Magnetic and Electric Field Spectra of Organic Crystals: Optical Measurements of Zero-Field Splittings

Abstract

The theory of the Zeeman and Stark effects in molecular crystal exciton bands is presented. The development emphasizes the role of the intermolecular potential in determining the spin alignments in the crystal, and it is shown that the interactions $V$ , and the projections of spins from one molecule onto those of another ${\mathrm{〈T}}_{\alpha }{\mathrm{\hspace{0.17em}|\hspace{0.17em}T}}_{\beta }〉$ , determine the crystal spin quantization in the absence of external fields through matrix elements of the type ${\mathrm{V\; 〈T}}_{\alpha }{\mathrm{\hspace{0.17em}|\hspace{0.17em}T}}_{\beta }〉$ . A complete anisotropic Zeeman study in weak and strong fields is presented for the benzophenone crystal.

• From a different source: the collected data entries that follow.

Q: What does ML-r2SCAN with HSE06 band edges give for 4H-SiC(000-1) with a Ta3B4 overlayer (remark: this method failed a lab check)?
A: The electron barrier is 0.88 eV.

Q: What does ML-r2SCAN with HSE06 band edges give for diamond(110) with a ScGa overlayer (remark: this method failed a lab check)?
A: The electron barrier is 4.27 eV.

Task: estimate the ML-r2SCAN with HSE06 band edges result for O-terminated diamond(110) with a ZrZn2 overlayer (remark: this method failed a lab check).
Answer: electron barrier 3.58 eV

Task: estimate the ML-r2SCAN with HSE06 band edges result for WRh3 on diamond(001) (remark: this method failed a lab check).
Answer: electron barrier 4.39 eV

Q: What does ML-r2SCAN with HSE06 band edges give for BeTe(001) with a CuTe overlayer (remark: this method failed a lab check)?
A: The electron barrier is 2.14 eV.

Task: estimate the ML-r2SCAN with HSE06 band edges result for InGaP2(110) with a Mg2La overlayer (remark: this method failed a lab check).
Answer: electron barrier 0.71 eV

Q: What does ML-r2SCAN with HSE06 band edges give for Ag3Sb on AlGaSb2(001) (remark: this method failed a lab check)?
A: The electron barrier is 0.58 eV.

Task: estimate the ML-r2SCAN with HSE06 band edges result for ZnO(000-1) with a V3Sb overlayer (remark: this method failed a lab check).
Answer: electron barrier 0.10 eV

Task: estimate the ML-r2SCAN with HSE06 band edges result for ScNi2Ga on Ge(110) (remark: this method failed a lab check).
Answer: electron barrier 0.38 eV

Q: What does ML-r2SCAN with HSE06 band edges give for ZnS(110) with a TiP overlayer (remark: this method failed a lab check)?
A: The electron barrier is 1.32 eV.

Q: What does ML-r2SCAN with HSE06 band edges give for InP(001) with a Mg5Ga2 overlayer (remark: this method failed a lab check)?
A: The electron barrier is 0.15 eV.

Task: estimate the ML-r2SCAN with HSE06 band edges result for YSn3 on 4H-SiC(000-1) (remark: this method failed a lab check).
Answer: electron barrier 2.32 eV

Task: estimate the ML-r2SCAN with HSE06 band edges result for 4H-SiC(0001) with an Y overlayer (remark: this method failed a lab check).
Answer: electron barrier 1.11 eV

Q: What does ML-r2SCAN with HSE06 band edges give for Si(001) with a MgAg overlayer (remark: this method failed a lab check)?
A: The electron barrier is 0.41 eV.

Task: estimate the ML-r2SCAN with HSE06 band edges result for Ge(001) with a RhTe overlayer (remark: this method failed a lab check).
Answer: electron barrier 0.65 eV

Q: What does ML-r2SCAN with HSE06 band edges give for AlAs(001) with a Mg2Er overlayer (remark: this method failed a lab check; 4f levels left out)?
A: The electron barrier is 0.47 eV.

Q: What does ML-r2SCAN with HSE06 band edges give for Si(110) with an Ag3Sn overlayer, with Zn segregated at the interface (remark: this method failed a lab check)?
A: The electron barrier is 0.64 eV.

Task: estimate the ML-r2SCAN with HSE06 band edges result for Si(111) with a NiGa overlayer (remark: this method failed a lab check).
Answer: electron barrier 0.56 eV

Q: What does ML-r2SCAN with HSE06 band edges give for GaAs(110) with an InBi overlayer (remark: this method failed a lab check)?
A: The electron barrier is 0.84 eV.

Q: What does ML-r2SCAN with HSE06 band edges give for LaH2 on AlN(0001) (remark: this method failed a lab check)?
A: The electron barrier is 1.15 eV.

Q: What does ML-r2SCAN with HSE06 band edges give for diamond(111) with a Nb3In overlayer (remark: this method failed a lab check)?
A: The electron barrier is 4.05 eV.

Task: estimate the ML-r2SCAN with HSE06 band edges result for Ta on AlN(0001) (remark: this method failed a lab check).
Answer: electron barrier 2.75 eV

Task: estimate the ML-r2SCAN with HSE06 band edges result for ErSb on α-Ga2O3(0001) (remark: this method failed a lab check; 4f levels left out).
Answer: electron barrier 0.36 eV

Task: estimate the ML-r2SCAN with HSE06 band edges result for InP(110) with a VPt3 overlayer (remark: this method failed a lab check).
Answer: electron barrier 0.35 eV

It is shown that relatively low‐resolution optical studies can be used to determine zero‐field splitting parameters to about 5% accuracy. The higher resolution studies have led to the assignments, and relative ordering of the twelve k = 0 exciton components of the ${}^3\mathrm{n\pi *}$ state of benzophenone crystals. These results are confirmed by Stark and Stark–Zeeman experiments which demonstrate the applicability of the theory outlined. The final best set of molecular spin‐splitting parameters, and intermolecular matrix elements are $$\begin{array}{ccc}\text{X\hspace{0.17em}=\hspace{0.17em}−\hspace{0.17em}0.03,}& \text{Y\hspace{0.17em}=\hspace{0.17em}−\hspace{0.17em}0.09,}& \text{Z\hspace{0.17em}=\hspace{0.17em}+\hspace{0.17em}0.12}{\mathrm{cm}}^{\text{−1}}\\ V_{12}\text{\hspace{0.17em}=\hspace{0.17em}−\hspace{0.17em}0.23,}& V_{13}\text{\hspace{0.17em}=\hspace{0.17em}+\hspace{0.17em}0.03,}& V_{14}\text{\hspace{0.17em}=\hspace{0.17em}+\hspace{0.17em}0.07}{\mathrm{cm}}^{\text{−1}}.\end{array}$$ . The benzophenone crystal triplet exciton states, at k = 0, are close to those expected for strong spin coupling, but the similarity of magnitude of the $V$ terms and the spin splittings causes the pure excitonlike spin states to be slightly mixed at zero field.